HONG KONG, Oct 20 (Reuters) - Australian short-term swaps rose to 11-month highs after minutes from the central bank showed the bank had shifted its focus to inflation while a flattening in the New Zealand swap curve revealed sharp rate rise fears.
* One year Aussie swap rates to a high of 4.9 percent, highest since November last year, after minutes from the Oct. 6 meeting showed that board members felt it could be "imprudent" to maintain a very expansionary policy setting for a long time as it could fuel inflationary pressures.
* At the meeting, the central bank raised its key cash rate to 3.25 percent from a record low of 3.0 percent, surprising many economists and highlighting the resilience of the local economy.

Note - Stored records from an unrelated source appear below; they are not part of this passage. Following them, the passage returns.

Values estimated by a neural network for real and hypothetical materials (not simulated directly)

Calculations on InPd4Sc (C2/m) with ML-r2SCAN yield an enthalpy of formation of -0.7 eV/atom.

With ML-r²SCAN+rVV10, we obtain for PbCoH2F8 (C2/m) a predicted electronic band gap of 0.7 eV.

Calculations on Na3CsI4 (I4/mmm) with ML-r²SCAN+rVV10 yield an effective mass of holes of 1.6 mₑ.

Calculations on 45ZrO2·37SiO2·18TiO2 glass with ML-r²SCAN+rVV10 (remark: a learned potential made the glass) yield a formation energy of -3.3 eV/atom.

Output of a DFT surrogate for real and hypothetical materials (not simulated directly).

Calculations on KGaBr₄ (No. 2) with ML-HSE06 yield a high-frequency dielectric constant of 2.91.
Calculations on TlCdCl₃ (No. 62) with ML-HSE06 yield a high-frequency dielectric constant of 3.83.
With ML-r²SCAN+U and PBEsol+U, we obtain for Ni₁₇Bi₄O₃₈ (No. 66) a high-frequency dielectric constant of 12.3.
With ML-HSE06, we obtain for MgCrO₄ (No. 62) a high-frequency dielectric constant of 3.35.
Calculations on 12H-Al₅SiO₂N₅ (No. 186) with ML-r2SCAN yield a high-frequency dielectric constant of 3.82.
With ML-r²SCAN+U and HSE06, we obtain for MgP₅O₁₀ (No. 1) a high-frequency dielectric constant of 2.68.
With ML-r²SCAN+U and HSE06, we obtain for MnInGaF₆ (No. 149) a high-frequency dielectric constant of 2.41.
Calculations on MnCrTeO₆ (No. 163) with ML-r²SCAN and HSE06 yield a high-frequency dielectric constant of 5.42.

{"formula": "TiSi2 (001) (C54 structure) with a Cu (001) overlayer", "xc": "ML-r²SCAN+rVV10", "remark": "this method failed a lab check", "separation work [J/m2]": 3.28}
{"formula": "(11-24)-oriented HfTiAl surface", "sg": "No. 194", "xc": "ML-PBEsol", "work function φ [eV]": 3.95}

Estimates from a network trained on simulations for known or invented materials (not simulated directly).

| Formula | Symmetry | Method | Double refraction at long wavelengths |
|---|---|---|---|
| orthorhombic Sr3Ca3In4N8 | P2221 | ML-r²SCAN shifted to the HSE06 gap | 0.055 |
| C8H16F4O2S | P-1 | ML-r²SCAN+rVV10 shifted to the HSE06 gap | 0.031 |
| Ag2Sn(SeO3)2F2 | Cmce | ML-r²SCAN shifted to the HSE06 gap | 0.078 |
| monoclinic LaZnSn2AtO6 | P21/m | ML-r²SCAN+rVV10 shifted to the HSE06 gap | 0.088 |
| orthorhombic Y6O | Cmcm | ML-r²SCAN shifted to the HSE06 gap | 0.179 |
| tetragonal SrBaZnN2 | I4mm | ML-r²SCAN shifted to the HSE06 gap | 0.48 |
| hexagonal CsNpO2(CO3) | P63/mmc | ML-r²SCAN shifted to the HSE06 gap | 0.140 |
| SrGd2PtO5 | P4/mbm | ML-r²SCAN shifted to the HSE06 gap | 0.056 |
| monoclinic RbBiIF3 | C2/m | ML-r²SCAN shifted to the HSE06 gap + spin-orbit coupling | 0.152 |
| KLiLa2S4 | Cmcm | ML-r²SCAN+rVV10 shifted to the HSE06 gap | 0.054 |
| rhombohedral TiAg8Pd7F40 | R32 | ML-r²SCAN shifted to the HSE06 gap | 0.144 |
| triclinic C15H16ClSrN3O2 | P-1 | ML-r²SCAN+rVV10 shifted to the HSE06 gap | 0.29 |
| MnAu2F8 | P21/c | ML-r²SCAN+U shifted to the HSE06 gap | 0.29 |
| La2In2O7 | P-1 | ML-r²SCAN+U shifted to the HSE06 gap | 0.086 |
| triclinic NaIn6SnAsO14 | P-1 | ML-r²SCAN shifted to the HSE06 gap | 0.034 |
| rhombohedral rubidium dysprosium double sulfate | R-3 | ML-r²SCAN shifted to the HSE06 gap + spin-orbit coupling | 0.0179 |
| HgZnCl | C2/m | ML-r²SCAN+rVV10 shifted to the HSE06 gap | 0.75 |
| tetragonal VSb2O4 | P42/mbc | ML-r²SCAN+U shifted to the HSE06 gap | 0.115 |
| monoclinic NiH6Cl2 | C2/m | ML-r²SCAN+rVV10 shifted to the HSE06 gap | 0.144 |
| rhombohedral TlSrTeBr | R3m | ML-r²SCAN shifted to the HSE06 gap + spin-orbit coupling | 0.033 |
| rhombohedral Sr3Ta8CdO24 | R3 | ML-r²SCAN shifted to the HSE06 gap | 0.032 |
| orthorhombic Mg8HgTeSe5O3 | Pccn | ML-r²SCAN+rVV10 shifted to the HSE06 gap | 0.138 |
| trigonal Rb3SrCd2F9 | P-3m1 | ML-r²SCAN shifted to the HSE06 gap | 0.0012 |
| tetragonal Ac3Mg6Ta3Si6N20 | I4/m | ML-r²SCAN shifted to the HSE06 gap | 0.050 |
| orthorhombic SrAl2Te2S2 | C2221 | ML-r²SCAN+rVV10 shifted to the HSE06 gap | 0.168 |
| MgSnI4 | C2/m | ML-r²SCAN+rVV10 shifted to the HSE06 gap | 0.111 |
| orthorhombic NaSb3O4Br2 | Amm2 | ML-r²SCAN shifted to the HSE06 gap | 0.184 |
| CsLi2AsS4 | P-1 | ML-r²SCAN shifted to the HSE06 gap | 0.036 |
| monoclinic Na2Ca3Ge3O10 | C2/c | ML-r²SCAN shifted to the HSE06 gap | 0.0203 |
| orthorhombic CsLiBrCl | Cmcm | ML-r²SCAN+rVV10 shifted to the HSE06 gap | 0.0123 |
| SrLuCoRuO6 | Pc | ML-r²SCAN+U shifted to the HSE06 gap | 0.045 |
| tetragonal BaGdCuO2(BO3) | P4bm | ML-r²SCAN shifted to the HSE06 gap | 0.222 |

* Implied money market rates are now pricing in a 30 percent chance of a 50 bp hike in November, with a 25 bps increase fully priced in.
* "Today's notes suggest they are not considering 50 bp rate hikes and will continue to normalise rates in 25 bps steps at least initially," said Adam Carr, senior economist at ICAP.

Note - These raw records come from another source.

A fitted model's guesses for known or invented materials (not simulated directly).

an ML model of a learned potential predicts that amorphous Se19S81 has a mass per unit volume of 2.40 g cm⁻³.
an ML model of a learned potential gives amorphous Sb38Ga12S36Te14 a mass per unit volume of 4.85 g cm⁻³.
an ML model of a learned potential predicts that amorphous 50.4Sc2O3–45SiO2–4.7La2O3 (mol%) has a mass per unit volume of 3.64 g cm⁻³.
an ML model of a learned potential predicts that amorphous As51Ge19S19Te11 has a mass per unit volume of 4.35 g cm⁻³.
Output of a DFT surrogate for known or invented materials.

CuSe2O7 in C2/c, #15 / ML-r²SCAN+U / phonon free energy at 1000 K: -223 meV/atom
Sr4Ca3Cd9Br32 in Amm2 / ML-r²SCAN+rVV10 / phonon free energy at 1000 K: -532 meV/atom
CSeO4 in Cmcm, #63 / ML-r²SCAN+U / phonon free energy at 1000 K: -167 meV/atom
K2HgF5 in C2/c, #15 / ML-DFT-r2SCAN / phonon free energy at 1000 K: -406 meV/atom
RuGe4As4 in R3, #146 / ML-DFT-r2SCAN / phonon free energy at 1000 K: -359 meV/atom
Sn5SeS4 in Ama2, #40 / ML-DFT-r2SCAN / phonon free energy at 1000 K: -472 meV/atom
Sr3(BH4)3(BO3) in Cmc21, #36 / ML-DFT-r2SCAN / phonon free energy at 1000 K: -16 meV/atom
Mg7Fe2O9 in Fm-3m, #225 / ML-r²SCAN+U / phonon free energy at 1000 K: -175 meV/atom
Sb2CuSe4 in P4/ncc / ML-DFT-r2SCAN / phonon free energy at 1000 K: -494 meV/atom
Pr2Zr2O7 in Fd-3m / ML-DFT-r2SCAN / phonon free energy at 1000 K: -255 meV/atom
Sc4N2SeS2 in C2/m, #12 / ML-DFT-r2SCAN / phonon free energy at 1000 K: -263 meV/atom
BiAlRhO6 in P-31c, #163 / ML-DFT-r2SCAN / phonon free energy at 1000 K: -187 meV/atom
Ho2Zr2O5Se2 in I4/mmm, #139 / ML-DFT-r2SCAN / phonon free energy at 1000 K: -290 meV/atom
SrSi2Sn2 in I4/mmm, #139 / ML-DFT-r2SCAN / phonon free energy at 1000 K: -445 meV/atom
Ca3MoO6 in P21/c, #14 / ML-DFT-r2SCAN / phonon free energy at 1000 K: -230 meV/atom
C6H6Li2O6 in C2/m / ML-DFT-r2SCAN / phonon free energy at 1000 K: 1 meV/atom
BaHo2O4 in Pnma, #62 / ML-DFT-r2SCAN / phonon free energy at 1000 K: -292 meV/atom
BaCa2S3 in P-3m1, #164 / ML-r²SCAN+rVV10 / phonon free energy at 1000 K: -375 meV/atom
Cu2Al2SSe3 in P4mm, #99 / ML-DFT-r2SCAN / phonon free energy at 1000 K: -376 meV/atom
YAlVO6 in P-31c, #163 / ML-DFT-r2SCAN / phonon free energy at 1000 K: -203 meV/atom
AlIr2B2 in I4/mmm, #139 / ML-DFT-r2SCAN / phonon free energy at 1000 K: -249 meV/atom
Cs2Li3Cl5 in C2/m / ML-r²SCAN+rVV10 / phonon free energy at 1000 K: -435 meV/atom
silver ditungstate (Ag2W2O7) in P-1, #2 / ML-r²SCAN+rVV10 / phonon free energy at 1000 K: -276 meV/atom
Sr3Si2NiMo2O14 in I-4m2 / ML-DFT-r2SCAN / phonon free energy at 1000 K: -217 meV/atom
WMoSn in I4/mmm / ML-DFT-r2SCAN / phonon free energy at 1000 K: -399 meV/atom
Bi2CaS4 in P4212 / ML-r²SCAN+rVV10 / phonon free energy at 1000 K: -424 meV/atom
RbHSeS4 in P212121, #19 / ML-DFT-r2SCAN / phonon free energy at 1000 K: -357 meV/atom
Ba14Ta15InF10 in Immm / ML-DFT-r2SCAN / phonon free energy at 1000 K: -473 meV/atom
HoTmO3 in Pnma / ML-DFT-r2SCAN / phonon free energy at 1000 K: -277 meV/atom
PdTl in Pnma / ML-DFT-r2SCAN / phonon free energy at 1000 K: -566 meV/atom
Sr2FeScO5 in P21/c, #14 / ML-r²SCAN+U / phonon free energy at 1000 K: -258 meV/atom
Rb2TlGe3SbO9 in P21, #4 / ML-DFT-r2SCAN / phonon free energy at 1000 K: -298 meV/atom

"Some on the board remain concerned about the ability of the economy to continue improving in the absence of fiscal stimulus. October was a close call, there is no suggestion they were falling over each other to raise rates," he said.
* Money markets now expect local rates to climb 216 bps over the next 12-months, according to a Credit Suisse index, which had factored in rate hikes of only 167 bps just two weeks ago.
* In New Zealand, where money markets were spooked last week by a surprise jump in inflation, swap rates climbed further amid growing expectations the central banks would follow its Australian counterpart in raising interest rates.
* Those expectations are reflected in the faster rise in the short term swaps relative to the rise in longer contracts which saw the curve flatten.
* "The obvious culprit for this pre-emptive flattening is the strength of the sell-off in the two-year rate," said Deutsche Bank strategist David Plank, adding that longer terms rates were capped on views most major central banks were expected to keep rates low for some time.
* The one-year interest rate swaps have risen nearly 30 bps this month to 3.59 percent. The 10-year swaps are unchanged at 6 percent compared with end-September.